Eight of the 24 bosses earn £1m or more per year - but one manager, Russia's Leonid Slutsky, earns nothing. Slutsky is also the manager of CSKA Moscow and took the national job to help his country after Fabio Capello left.

When Slutsky was put in charge of the national team last summer, sports minister Vitaly Mutko confirmed: 'He won't have a wage, only performance-related bonuses.'

The Republic or Ireland's Martin O'Neill earns a £1m a year, making him the best paid national coach from the British Isles after Hodgson, while Northern Ireland's Michael O'Neill is on £250,000 a year and Wales' Chris Coleman £200,000, although both those men are getting improved deals imminently.

Hodgson was the second best paid manager at the last World Cup in Brazil, when the only man earning more than him was a former England boss, Fabio Capello, then with Russia.

It is partly the result of Capello's hugely expensive and unsuccessful time in charge there that Slutsky is now working for nothing. Capello was earning £7m a year and when the Russians sacked him last July, their legal obligation to honour his pay-off left them strapped for cash and in need of Mutko calling in a favour from Slutsky.

The biggest managerial names in club football can now command 10-figure sums per year, with Pep Guardiola's deal at Manchester City from this summer understood to be worth £15m per year.

At international level, only the richest FAs can afford even to reach seven figures, which is why the upper echelons of our list is dominated by the biggest countries in Europe.

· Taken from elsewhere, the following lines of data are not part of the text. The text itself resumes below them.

Within GGA-PBEsol, an In-for-Mg substitution (InMg) in alpha-Mg2C3 (1/16 substitution) is found to have a calculated widest gap near the Fermi level of 1.234 eV and a calculated gap between filled and empty levels of 0.000 eV.
A neutral Cl vacancy (site 3 of 3) in TlZnCl3 (Cc) (30-atom cell) was studied in DD-PBE0 (remark: doubtful), where its calculated widest gap near the Fermi level equals 3.130 eV.
O substituting for F (site 2 of 3) in SbAuF6 (P-1) (1 in 24) was studied in HSE06 hybrid DFT, where its calculated widest gap near the Fermi level equals 2.092 eV, its calculated gap between filled and empty levels equals 0.410 eV, its net spin moment of the cell equals 1 μB and its largest spin moment on one atom equals 0.483 μB.
thortveitite-type Sc2Ge2O7 (C2/m, monoclinic) was studied in PBE0, where its calculated widest gap near the Fermi level equals 7.080 eV and its calculated gap between filled and empty levels equals 7.080 eV.
Within r2SCAN meta-GGA, an Ag-for-Zn substitution (AgZn) in HgZnSe2 (P-4m2, tetragonal) (1/8 substitution) is found to have a calculated widest gap near the Fermi level of 0.318 eV and a calculated gap between filled and empty levels of 0.000 eV.
S substituting for As (site 1 of 2) in B4PAs2Sb (Cm) (1 in 12) was studied in r2SCAN meta-GGA, where its calculated widest gap near the Fermi level equals 0.863 eV and its calculated gap between filled and empty levels equals 0.000 eV.
Within PBEsol+D3(BJ), AlB2N3 (P63mc, hexagonal) is found to have a calculated widest gap near the Fermi level of 3.801 eV and a calculated gap between filled and empty levels of 3.801 eV.
In the lab, undoped Ag3PS4 (Pmn21) shows an optical gap of 2.43 eV (at room temperature, by diffuse reflectance). A Se-for-Ag substitution (SeAg) (site 1 of 2) in Ag3PS4 (Pmn21, orthorhombic) (1/12 substitution) was studied in GGA-PBEsol, where its calculated widest gap near the Fermi level equals 1.025 eV and its calculated gap between filled and empty levels equals 0.086 eV.
Zn2SnSiAs4 (I-4, tetragonal) was studied in BLYP+D3(BJ), where its calculated widest gap near the Fermi level equals 0.522 eV and its calculated gap between filled and empty levels equals 0.522 eV.
Measurements on undoped SnS2 (4-layer polytype, P63mc) find a band gap of 2.22 eV (optical absorption). Within vdW-DF-C09, a Se-for-Sn substitution (SeSn) in 4H-SnS2 (x_Se = 25%) is found to have a calculated widest gap near the Fermi level of 0.565 eV and a calculated gap between filled and empty levels of 0.565 eV.
As measured, HfS2 (P-3m1) has a band gap of 1.96 eV (1T octahedral layered). Within r²SCAN+D3(BJ)+SOC, CdI2-type HfS2 is found to have a calculated widest gap near the Fermi level of 1.350 eV and a calculated gap between filled and empty levels of 1.350 eV.
Ga4Al4PAs7 (R3, rhombohedral) was studied in HSE06 hybrid DFT, where its calculated widest gap near the Fermi level equals 0.581 eV and its calculated gap between filled and empty levels equals 0.581 eV.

Virtually every manager will be in charge of players earning multiples of what he earns, and some of the national bosses are taking home in a year what their star players earn in a week.

Sweden's Erik Hamren is on £154,000 per year, which is about half what his star striker Zlatan Ibrahimovic can expect each WEEK as and when he signs his expected next contract, with Manchester United.

Portugal manager Fernando Santos earns £962,000 a year, or £18,500 a week. His star player Cristiano Ronaldo earns almost £320,000 per week at Real Madrid.

Looked at another way, what Ronaldo earns every 90 minutes (£19,800) is what Santos earns in a week. Ronaldo earns that for every 90 minutes of his week, sleep and all, not just when he's on a football pitch.

Ronaldo's Real Madrid team-mate Gareth Bale also earns more in a week than his national boss, Coleman, earns in a year.

Belgium have the most expensively traded footballer after Bale (who cost Real £86m) and Ronaldo (£80m) in Kevin De Bruyne, Manchester City's star buy of summer 2015 at £55m. De Bruyne's weekly pay of around £200,000 at City gives him an annual salary of around £10.4m, which is more than 20 times what his international manager Marc Wilmots makes.

Most of the international managers have a performance-related element to their salaries, with tournament qualification and progress at events triggering bonuses. The winning nation at Euro 2016 could pocked as much as £21.1m in prize cash from UEFA for success in the tournament, and most participating FAs have bonus schemes where the more money they earn, the more will be shared out, including with the managers.

To Leonid Slusky, getting to the Euros might actually have earned him a few pounds, because participation alone in the event is worth £6.2m per nation from UEFA in prize money. Whether he can guide his Russian team as far as millionaire Roy Hodgson and his millionaire players remains to be seen.